A question about net.eval()

Hi,
Could anyone help me?
After several batch training in every epoch, I tested my network on the validation set. Here is my pseudocode:

for i in range(epoch):
       #######     train   #############
      for j , batch in enumerate(train_loader):
                   pred = net(batch)
                   loss  = loss_function(pred, label)
                   loss.backward()
                   optimizer.zero_grad()
                   optimizer.step()
                    
             ######  validation  ##########
                   if j % 10 ==0:
                        net.eval()
                         for jj , batch2 in enumerate(validation_loader):
                                pred2 = net(batch2)
                                loss  = loss_function(pred2, label)
                    

After the validation, my network parameter‘’s (e.g. nn.Parameter(torch.ones(1))) gradient becomes 0!!!
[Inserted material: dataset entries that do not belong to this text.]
A fitted model's guesses for known or invented materials (not simulated directly)

Task: estimate the ML-hybrid DFT (HSE06) result for a-Ge<sub>0.71</sub>Ta<sub>0.29</sub>O<sub>x</sub>N<sub>y</sub> (N/(N+O) = 0.4) (remark: a learned potential made the glass).
Answer: predicted band gap (tail states included) 3.23 eV

Q: What does ML-r²SCAN+D3 give for a-As<sub>36</sub>Sb<sub>14</sub>Se<sub>50</sub> (remark: a learned potential made the glass)?
A: The predicted E<sub>g</sub> (without band tails) is 1.55 eV.

Task: estimate the ML-hybrid DFT (HSE06) result for amorphous Al69La28Ti3 oxide (remark: a learned potential made the glass).
Answer: predicted band gap (tail states included) 5.05 eV

Task: estimate the ML-r²SCAN+D3 result for a-Al<sub>6</sub>As<sub>52</sub>S<sub>31</sub>Se<sub>11</sub> (remark: a learned potential made the glass).
Answer: predicted E<sub>g</sub> (without band tails) 1.63 eV

Q: What does ML-DFT (r2SCAN) give for amorphous Si62Y24Ta14 oxide (remark: a learned potential made the glass)?
A: The predicted band gap (tail states included) is 4.19 eV.

Q: What does ML-hybrid DFT (HSE06) give for a-As<sub>45</sub>Co<sub>7</sub>Ge<sub>11</sub>Sb<sub>37</sub> (remark: a learned potential made the glass)?
A: The predicted E<sub>g</sub> (without band tails) is 1.52 eV.

Task: estimate the ML-hybrid DFT (HSE06) result for a-Al<sub>0.7</sub>Sr<sub>0.3</sub>O<sub>1.35</sub> (remark: a learned potential made the glass).
Answer: predicted band gap (tail states included) 4.92 eV

Q: What does ML-hybrid DFT (HSE06) give for amorphous Ge17As7Sb5Se50Te21 (remark: a learned potential made the glass)?
A: The predicted E<sub>g</sub> (without band tails) is 1.90 eV.

Q: What does ML-hybrid DFT (HSE06) give for a-Ge<sub>13</sub>Sb<sub>22</sub>Se<sub>65</sub> (remark: a learned potential made the glass)?
A: The predicted E<sub>g</sub> (without band tails) is 2.11 eV.

Task: estimate the ML-hybrid DFT (HSE06) result for amorphous Si72Al19Y9 oxide (remark: a learned potential made the glass).
Answer: predicted band gap (tail states included) 5.93 eV

Q: What does ML-hybrid DFT (HSE06) give for a-Si<sub>0.86</sub>Ti<sub>0.14</sub>O<sub>x</sub>N<sub>y</sub> (N/(N+O) = 0.29) (remark: a learned potential made the glass)?
A: The predicted band gap (tail states included) is 3.14 eV.

Task: estimate the ML-r²SCAN+D3 result for a-S<sub>12</sub>Si<sub>18</sub>Te<sub>70</sub> (remark: a learned potential made the glass).
Answer: predicted E<sub>g</sub> (without band tails) 1.17 eV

But I rewrite my pseudocode as follows:

for i in range(epoch):
       #######     train   #############
      for j , batch in enumerate(train_loader):
                   pred = net(batch)
                   loss  = loss_function(pred, label)
                   loss.backward()
                   optimizer.zero_grad()
                   optimizer.step()
                    
             ######  validation  ##########
                   if j % 10 ==0:
                        net.eval()
                         for jj , batch2 in enumerate(validation_loader):
                                pred2 = net(batch2)
                                loss  = loss_function(pred2, label)

                    **net.train()**

The only difference is that I add “net.train()” after the validation, then the gradient of nn.Parameter would not become 0.

So my question:
I should add this “net.train()” after the validation everytime, or I just did something wrong?

Could anyone help me?

You should call model.train() again before continuing with the training.
This will make sure to set all layers to training mode again, which would change the behavior of e.g. dropout and batchnorm layers.